A McDonald’s franchise on May 15, 2024, in Minehead, England. (Anna Barclay / Getty Images)
In October 2019, British police arrested a couple who had lured sixteen men from the Czech Republic — all of them struggling with homelessness, drug addiction, or both — with promises of jobs and a new life. Instead they were forced into slavery.
The couple forced the men to work at factories supplying local grocery stores and at a McDonald’s in Caxton, a village just west of Cambridge. When the couple was arrested, laws intended to protect victims’ privacy barred journalists from gathering much information on the case, but a recent BBC investigation has brought new details to light. The investigation makes clear that both the McDonald’s and factory employers either egregiously failed to notice or willfully ignored red flags associated with modern slavery.

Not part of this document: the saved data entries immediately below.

| Formula | Space group | Case | Theory | Remark | Result |
|---|---|---|---|---|---|
| SrBi(CO3)2 | C2/c, #15 | neutral Vac_{Bi}, bismuth-rich environment | ML-r²SCAN+U | - | E_f 0.4 eV |
| Ag2BeGeTe2Se2 | C2, #5 | Sb_{Ge} | ML-HSE | further charges may be stable | transition level ε(+/0) measured from the VBM 0.6 eV |
| RbK2In3Br12 | P21, #4 | - | ML-r²SCAN | - | mh* 9 mₑ |
| double-layer V3SCl7 | - | - | ML-r²SCAN+rVV10 | this method failed a lab check | W_sep 0.22 J m-2 |
| BaSr6Mg6 | Immm, #71 | - | ML-r²SCAN | - | ħω_p 2.8 eV |
| β-Al0.5In0.25Ga1.25O3/β-Al1.5In0.5O3 interface on a (−201) β-Ga2O3 substrate | - | - | an ML model of a dielectric-dependent hybrid + SOC | this method failed a lab check | hole barrier from the first layer into the second layer 0.2 eV |
| Sr2ZnO3 | Pnma | Al on Zn's site | ML-HSE | further charges may be stable | transition level ε(+/0) measured from the VBM 4.3 eV |
| Rb3AcTe3 | Imma, #74 | - | ML-r²SCAN+rVV10 | - | mh* 2.1 mₑ |
| Sr2BiFeSe5 | Pnma | - | ML-r²SCAN+rVV10 | - | mh* 3 mₑ |
| Ti2AlC(0001) (P63/mmc)/Ba2ZnN2(001) (I4/mmm) interface, lattice match 2 | - | - | ML-r²SCAN+rVV10 | this method failed a lab check | ideal work of separation 1.6 J m-2 |
| ZrSn2O6 | C2/c, #15 | Ta_{Sn}, under the most favorable growth conditions for the defect | ML-r²SCAN with HSE06 band edges | further charges may be stable | defect formation energy at mid-gap -1.1 eV |
| ScZn4Ge3PO14 | C2/c, #15 | - | ML-r²SCAN | - | mh* 5 mₑ |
# Properties predicted by machine learning for materials that may not exist (not first-principles results)

Ag3Rh4Zn (space group R-3m, no. 166)
functional: ML-r2SCAN
Poisson's ratio: 0.357

Ti3SnO7 (space group P-1, no. 2)
functional: ML-r2SCAN
Poisson's ratio: 0.262

(C2H10Ga2)(C4H2O4) (space group P-1, no. 2)
functional: ML-r2SCAN+rVV10
Poisson's ratio: 0.269

Y2RuZn6 (space group C2/m, no. 12)
functional: ML-r2SCAN
Poisson's ratio: 0.360

LaRu2SbPd (space group Cmcm)
functional: ML-r2SCAN
Poisson's ratio: 0.357

Y12Nb3VSi8Pd12 (space group P-62m, no. 189)
functional: ML-r2SCAN
Poisson's ratio: 0.304

Ba2PdAuSb2 (space group P-6m2, no. 187)
functional: ML-r2SCAN+rVV10
Poisson's ratio: 0.291

SrCaSc4In4 (space group Pmn21)
functional: ML-r2SCAN
Poisson's ratio: 0.260

Ga3HfN4 (space group P3m1, no. 156)
functional: ML-r2SCAN
Poisson's ratio: 0.290

Y6Si2TeS3 (space group C2/m, no. 12)
functional: ML-r2SCAN
Poisson's ratio: 0.229

Ca4NiRu (space group P21/c, no. 14)
functional: ML-r2SCAN
Poisson's ratio: 0.285

Hf4VRh5 (space group P4/mmm)
functional: ML-r2SCAN
Poisson's ratio: 0.372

Properties predicted by machine learning (not first-principles results)

| Formula | Method | Remark | Result |
|---|---|---|---|
| amorphous Ga₀.₄₈Se₀.₃₄Si₀.₁₂As₀.₀₆ | ML-hybrid DFT (HSE06) | a learned potential made the glass | estimated energy gap excluding band tails 2.2 eV |
| amorphous S₀.₅₉Ga₀.₃Ge₀.₁₁ | ML-r2SCAN+D3 | a learned potential made the glass | estimated energy gap excluding band tails 2.4 eV |
| amorphous silicon aluminum oxynitride (Si₀.₉₄Al₀.₀₆O₁.₀₆₈N₀.₆₀₁) | ML-hybrid DFT (HSE06) | a learned potential made the glass | estimated gap with tail states 4.7 eV |
| amorphous Al79Sr12V9 oxide | ML-DFT (r2SCAN) | a learned potential made the glass | estimated gap with tail states 3.2 eV |
| amorphous Se₀.₆₁Sb₀.₃₉ | ML-r2SCAN+D3 | a learned potential made the glass | estimated energy gap excluding band tails 1.4 eV |
| amorphous Te₀.₅₂As₀.₂Se₀.₁₁Sb₀.₁Si₀.₀₇ | ML-hybrid DFT (HSE06) | a learned potential made the glass | estimated energy gap excluding band tails 1.5 eV |
| amorphous Ge₀.₄₃Al₀.₂₆S₀.₂₁Se₀.₁ | ML-r2SCAN+D3 | a learned potential made the glass | estimated energy gap excluding band tails 1.8 eV |
| amorphous Al₀.₄₈Si₀.₄₂Y₀.₁Ox | ML-DFT (r2SCAN) | a learned potential made the glass | estimated gap with tail states 4.5 eV |
| amorphous Si₀.₆Al₀.₂₆Ta₀.₁₄Ox | ML-hybrid DFT (HSE06) | a learned potential made the glass | estimated gap with tail states 5.1 eV |
| amorphous Al87Sc10Y3 oxide | ML-hybrid DFT (HSE06) | a learned potential made the glass | estimated gap with tail states 5.3 eV |
| amorphous Sb45Sr35Mg11Sc9 oxide | ML-hybrid DFT (HSE06) | a learned potential made the glass | estimated gap with tail states 4.2 eV |
| amorphous S9Ge7Se84 | ML-r2SCAN+D3 | a learned potential made the glass | estimated energy gap excluding band tails 1.7 eV |
| amorphous Mg₀.₉₄Y₀.₀₆Ox | ML-hybrid DFT (HSE06) | a learned potential made the glass | estimated gap with tail states 4.3 eV |
| amorphous Te₀.₈₁Si₀.₁₉ | ML-r2SCAN+D3 | a learned potential made the glass | estimated energy gap excluding band tails 1.1 eV |
| amorphous S₀.₃₆Ga₀.₃Ge₀.₂Si₀.₁₄ | ML-r2SCAN+D3 | a learned potential made the glass | estimated energy gap excluding band tails 1.7 eV |
| amorphous Si₀.₇₁La₀.₁₆Ta₀.₁₃Ox | ML-DFT (r2SCAN) | a learned potential made the glass | estimated gap with tail states 4.2 eV |
| amorphous Si₀.₄₃Y₀.₃₇Ta₀.₂Ox | ML-hybrid DFT (HSE06) | a learned potential made the glass | estimated gap with tail states 5.3 eV |
| amorphous La₀.₃₈Sr₀.₃₆Al₀.₂₆Ox | ML-hybrid DFT (HSE06) | a learned potential made the glass | estimated gap with tail states 4.6 eV |
| amorphous Ti₀.₅₃Al₀.₃₈Ta₀.₀₉Ox | ML-DFT (r2SCAN) | a learned potential made the glass | estimated gap with tail states 3.0 eV |
| amorphous Ge52Sb17Te31 | ML-r2SCAN+D3 | a learned potential made the glass | estimated energy gap excluding band tails 1.0 eV |
| amorphous titanium silicon oxynitride (Ti₀.₅₆Si₀.₄₄ON₀.₆₆₇) | ML-DFT (r2SCAN) | a learned potential made the glass | estimated gap with tail states 1.9 eV |
| amorphous Si63Al37 oxynitride with 39% N | ML-hybrid DFT (HSE06) | a learned potential made the glass | estimated gap with tail states 4.5 eV |
| amorphous silicon titanium strontium yttrium oxynitride (Si₀.₄₄Ti₀.₂₃Sr₀.₂₁Y₀.₁₂O₀.₉₉₅N₀.₄₉) | ML-DFT (r2SCAN) | a learned potential made the glass | estimated gap with tail states 2.4 eV |
| amorphous Si₀.₆₄Ti₀.₂₆La₀.₁Ox | ML-hybrid DFT (HSE06) | a learned potential made the glass | estimated gap with tail states 4.7 eV |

{"compound": "Zn0.125Cd0.875Se/In0.5Ga0.5As on InP(001)", "method": "ML-HSE06 + spin-orbit coupling", "remark": "this method failed a lab check", "conduction band lineup (In0.5Ga0.5As measured from Zn0.125Cd0.875Se) [eV]": 0.0}
{"compound": "GaAs0.625Sb0.375/In0.8125Al0.1875P on InP(110)", "method": "ML-HSE06 + spin-orbit coupling", "remark": "this method failed a lab check", "conduction band lineup (In0.8125Al0.1875P measured from GaAs0.625Sb0.375) [eV]": 0.2}
{"compound": "AlSb0.875As0.125/Al0.3125In0.6875As heterojunction, coherently strained to (001)-oriented InP0.75Sb0.25", "method": "ML-HSE06 + spin-orbit coupling", "remark": "this method failed a lab check", "conduction band lineup (In0.6875Al0.3125As measured from AlAs0.125Sb0.875) [eV]": -0.9}
{"compound": "GaAs/Ga0.3125In0.6875P heterojunction, coherently strained to (001)-oriented InP", "method": "ML-HSE06 + spin-orbit coupling", "remark": "this method failed a lab check", "conduction band lineup (In0.6875Ga0.3125P measured from GaAs) [eV]": 0.2}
Learned estimates of DFT results for materials that may not exist (not simulated directly).

compound	symmetry	theory	interband ε2 at 1 eV
Zr4Ir7Si6	Im-3m, no. 229	ML-r²SCAN	6.5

# A fitted model's guesses for known or invented materials

With ML-r²SCAN+rVV10 with HSE06 band edges, we obtain for the PtGe(001) (Pnma)/Mg3Sb2(10-11) (P-3m1) interface, lattice match 2 (remark: this method failed a lab check) a Schottky barrier to the conduction band of 0.30 eV.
formula	space group	case	functional	remark	result
TiO2(101) [I41/amd]/cubic InAs(110) heterojunction, lattice match 2	-	-	ML-r²SCAN+rVV10 with HSE06 band edges	-	barrier height for holes going from TiO2 to InAs -3.0 eV
amorphous As90Y10 oxynitride with 35% N	-	-	an ML model of a learned potential	-	mass per unit volume 4.2 g/cm3
NaLiAl2O4	P2/m	(201) surface	ML-r²SCAN+rVV10	-	ionization potential 5.4 eV
stack with a mixed oxide of silver (50%) and thallium (50%) between amorphous SiO2 and amorphous HfO2 at a coverage of 10.9×10¹⁴ cations/cm²	-	-	ML-DFT-r2SCAN	a learned potential made the glass; this method failed a lab check; the HfO2 is largely crystalline	Vt shift -1.01 V
amorphous Cu75Mg19Si6 oxide	-	-	ML-DFT-r2SCAN	a learned potential made the glass	static dielectric constant 12
orthorhombic antiperovskite Sr3SiO(010)/cubic BaS(100) heterojunction	-	-	ML-r²SCAN+rVV10 with HSE06 band edges	-	barrier height for holes going from Sr3SiO to BaS 3.0 eV
amorphous Ga0.7Be0.3O1.35 on 4H-SiC	-	-	ML-r²SCAN with hybrid band edges	a learned potential made the glass; this method failed a lab check	barrier height for electrons going from 4H-SiC to Ga0.7Be0.3O1.35 -0.5 eV
triclinic Nb5W3Se4S12	P1	-	ML-r²SCAN+rVV10	-	shear modulus G 33 GPa
non-crystalline Hf23.6Al14.5O47.6N14.2	-	-	ML-r²SCAN with HSE06's shift	a learned potential made the glass; this method failed a lab check	predicted Eg (Tauc) 4.1 eV
hexagonal Ba3Nb6Ge4O26	P-62m	(10-10) surface, from the bulk band edges	ML-DFT-r2SCAN	-	ionization potential 7.7 eV
non-crystalline Y22.8Al13.4Zr3.1O60.6	-	-	ML-r²SCAN+rVV10	a learned potential made the glass	E 121 GPa
HgAs2	I4122	As vacancy	ML-DFT-HSE06	further charges may be stable	(+1/0) level relative to the valence band maximum 0.5 eV
monoclinic RbCdInP2	C2/m	P–Rb exchange defect, charge: 0	ML-r²SCAN+rVV10	-	defect formation energy E_form of a closely spaced antisite pair 3.2 eV
tetragonal LiBaAgGeS4	P-421m	-	ML-r²SCAN+rVV10	-	predicted VBM–CBM gap 1.9 eV
CuZn(110)/WO3(010) interface	-	-	ML-r²SCAN+rVV10	this method failed a lab check	interfacial cleavage energy 0.7 J/m2
Sr2Pd6As3	P-62m	(10-10) surface	ML-RPBE	-	oxygen adsorption energy calculated with the RPBE functional 0.2 eV
H solute in W at 700 K	-	-	ML-DFT-r2SCAN	-	Gibbs energy of GB segregation -1.4 eV
orthorhombic LiLuF4	Pbcn	-	ML-DFT-r2SCAN	-	electron effective mass m* 0.6 mₑ
non-crystalline B15.9Si12.7Zn11.1O60.3	-	-	ML-DFT-r2SCAN	a learned potential made the glass	static dielectric constant 5.7
monoclinic Y4InPd4	C2/m	-	an ML model of the bands' velocities (r²SCAN, with PBEsol's spin-orbit correction)	-	r2SCAN plasma frequency 3.0 eV
monoclinic K3Ba2UO6	C2/m	-	ML-r²SCAN+U	-	predicted VBM–CBM gap 2.5 eV
monoclinic BePdGeO6	P21	-	ML-DFT-r2SCAN	-	bulk modulus K 199 GPa
AlAs/Si1−xGex (x = 0.46875) heterostructure, strained to GaAs0.5625P0.4375 (001)	-	-	ML-HSE06+SOC	this method failed a lab check	barrier height for holes going from AlAs to Si0.53125Ge0.46875 -0.7 eV
triclinic SmHgW2O8	P-1	-	ML-DFT-HSE06	-	ion-clamped dielectric constant 4.0
non-crystalline La37.2Al5.1O46.2N11.5	-	-	ML-DFT-r2SCAN	a learned potential made the glass	static dielectric constant 27
In0.3125Al0.6875N/ZnO on GaN(10−10)	-	-	ML-HSE06+SOC	this method failed a lab check	barrier height for holes going from In0.3125Al0.6875N to ZnO -0.1 eV
TiAl(101)/SrO-ended SrTiO3(001) interface	-	-	ML-r²SCAN+rVV10 with HSE06 band edges	-	Ec − EF at the interface 0.0 eV
non-crystalline germanium-silicon-selenium (52 at.% Ge, 13 at.% Si and 35 at.% Se)	-	-	an ML model of a learned potential	-	mass per unit volume 4.4 g/cm3
C13H13BrCuN2O2	P-1	-	ML-r²SCAN+rVV10	-	electron effective mass m* 18 mₑ
tetragonal Ta2Os	I4/mcm	(332) surface	ML-DFT-r2SCAN	-	vacuum work function 4.4 eV
cubic NiAl32Sb32	P-43m	-	ML-DFT-r2SCAN	-	predicted VBM–CBM gap 0.7 eV
Pd(001) on TaN-ended Ta2N(10−11) (ε-Fe2N structure)	-	-	ML-r²SCAN+rVV10	this method failed a lab check	interfacial cleavage energy 3.7 J/m2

The Czech men spoke little to no English, so another person sat in for interviews and filled out their applications. At the Caxton McDonald’s, nine men worked up to seventy or one hundred hours per week, but had all their wages deposited into a single bank account that none of them controlled. It was four years before the traffickers were arrested, and only then after one of the men called Czech police for assistance.